Try it: In the exchange about parabolas and -b/2a, what are the two points where the parabola y = ax^2 + bx + c intersects y = c?

Extract to read:

..............................

Date: 03/13/2002 at 22:38:48
From: T.J.
Subject: Parabolas, -b/2a?


I've thought about why the form -b/2a works when trying to graph 
a parabola, but I just cannot figure it out. I asked my teacher and 
she said just not to worry about it.  I couldn't not worry about it 
because I only learn how to do the math when I understand why it 

Thanks ahead of time!

Date: 03/14/2002 at 08:35:31
From: Doctor Floor
Subject: Re: Parabolas, -b/2a?

Hi, T.J.,

Thanks for your question.

Let's consider the parabola y = ax^2 + bx + c. Let's find the 
intersections with y = c; if we have found these intersections, 
then we know that the midpoint of these intersections gives the 
x-coordinate of the vertex of the parabola, because the parabola is 
symmetric in the vertical line through the vertex. We choose y = c in 
order to eliminate c from the equation to find the intersections.

We have

  ax^2 + bx + c = c
  ax^2 + bx = 0
  x(ax+b) = 0
  x = 0 or ax+b = 0
  x = 0 or ax = -b
  x = 0 or x = -b/a

so the intersections are (0,c) and (-b/a,c).

The midpoint is (-b/(2a),c) and thus the x-coordinate of the vertex is 
-b/(2a), just as you have learned.

See for an approach using "completing the square" (and a little bit 
more difficult, but also more complete) from the Dr. Math archive:

   Graphing Parabolas   

If you have more questions, just write back.

..............................

Data excerpt:
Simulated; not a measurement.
{"formula": "Tl6SI4", "space_group": "P4/mnc", "property": "relaxed structure and ground state", "method": {"name": "r²SCANh", "program": "dft", "in_general": "The crystal is relaxed with density functional theory in a plane-wave PAW code, using r²SCANh, a hybrid of r²SCAN with a tenth of exact exchange, with spin. DFT starts from a learned potential's guess (PET-MAD or PET-OMat) where that lies near the starting structure, and from the starting structure too where the guess goes far. A few collinear magnetic orders are tried wherever a moment survives, and the relaxation keeps the starting symmetry unless such an order lowers it. All this is at 0 K, for perfectly ordered crystals, without zero-point energy, spin–orbit coupling, a Hubbard U or long-range dispersion forces. Here r²SCAN relaxes each crystal first and searches its magnetic orders. r²SCANh then relaxes it again on a coarser k-mesh, and its energy is corrected to the usual mesh by the change that r²SCAN shows between the two. That leaves an error of about 2 meV per atom in an insulator, and up to 20 in a metal. Where both functionals give a crystal no moments and a gap of over 0.15 eV, and r²SCAN shows that the coarser mesh displaces its structure, that is corrected in the same way.", "caveats": ["Spin–orbit coupling, which is left out, may narrow this gap. In our tests on 202 insulators with thallium, pooled over methods from PBE and r²SCAN to hybrids and G₀W₀, it took 0.15 eV off the gap in the median, and up to 1.0."]}, "structure": {"cell": {"a": 9.328, "c": 9.859}, "sites": [["Tl", "4e", 0, 0, 0.2937], ["Tl", "8h", 0.1008, 0.305, 0], ["S", "2a", 0, 0, 0], ["I", "8g", 0.1665, 0.6665, 0.25]], "relaxed_in": "r²SCANh", "starting_structure": "a measured one from the Crystallography Open Database", "before_relaxation": {"space_group": "P4/mnc", "cell": {"a": 9.176, "c": 9.588}, "sites": [["Tl", "4e", 0, 0, 0.2984], ["Tl", "8h", 0.1076, 0.3101, 0], ["S", "2a", 0, 0, 0], ["I", "8g", 0.1623, 0.6623, 0.25]]}}, "values": {"volume_Å3_per_atom": 38.99, "density_g_per_cm3": 6.84, "formation_energy_eV_per_atom": -0.709, "band_gap_eV": 2.42, "least_direct_gap_eV": 2.42, "magnetic_order": "none"}, "measured": ["Measured at an unlisted temperature: a = 9.176 Å and c = 9.588 Å (Nguyen et al., Chemistry of Materials, 2013; COD 4001792). The relaxed volume is 6.3% larger. In the measured cell, the relaxed fractional coordinates put every atom within 0.08 Å of its measured place."], "notes_on_the_results": {"notes": ["Relaxed Tl₆SI₄: space group P4/mnc, 22 atoms in the primitive cell, 38.99 Å³ per atom, 6.84 g/cm³", "Neighbours: Tl1 has 1 S at 2.90 Å and 4 I at 3.50 Å. Tl2 has 1 S at 3.00 Å and 4 I (2 at 3.52 and 2 at 3.53 Å) [2 more I at 4.22 Å]. S has 6 Tl (2 at 2.90 and 4 at 3.00 Å). I has 6 Tl (2 at 3.50, 2 at 3.52 and 2 at 3.53 Å).", "Formation energy: −0.709 eV per atom, from hcp Tl (space group P6_3/mmc), orthorhombic S₈ (space group Fddd) and solid I₂ (space group Cmce).", "Magnetism: no moments.", "r²SCAN had relaxed the crystal to 38.80 Å³ per atom.", "Band gap (r²SCANh): 2.42 eV, direct, at Γ. Spin–orbit coupling, which is left out, may narrow this gap. In our tests on 202 insulators with thallium, pooled over methods from PBE and r²SCAN to hybrids and G₀W₀, it took 0.15 eV off the gap in the median, and up to 1.0. On this structure r²SCAN's gap is 2.00 eV, and direct."]}, "run_times": {"this_calculation": ["r²SCAN single point, 3 runs (22 atoms): from 9 s (8 k-points) to 27 s (3×3×3 k-mesh, spin-polarised) on 4 vCPUs (AMD EPYC), summing to 55 s.", "r²SCAN relaxation, 2 runs (22 atoms): 20 s (54 k-points, 2 steps) and 21 s (3×3×3 k-mesh, 5 steps) on 16 vCPUs (Intel Xeon).", "r²SCANh relaxation (22 atoms, 8 k-points, 4 steps): 43 s on 32 vCPUs (AMD EPYC).", "r²SCAN single point with band energies (22 atoms, 3×3×3 k-mesh, bands at 52 k-points): 17 s on 16 vCPUs (AMD EPYC).", "r²SCAN single point with band energies (22 atoms, 3×3×3 k-mesh, bands at 5 k-points): 12 s on 4 vCPUs (AMD EPYC).", "r²SCANh single point (22 atoms, 3×3×3 k-mesh): 34 s on 32 vCPUs (Intel Xeon).", "Together these used 61 vCPU-minutes."]}}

..............................

Output for this exercise: (0,c) and (-b/a,c)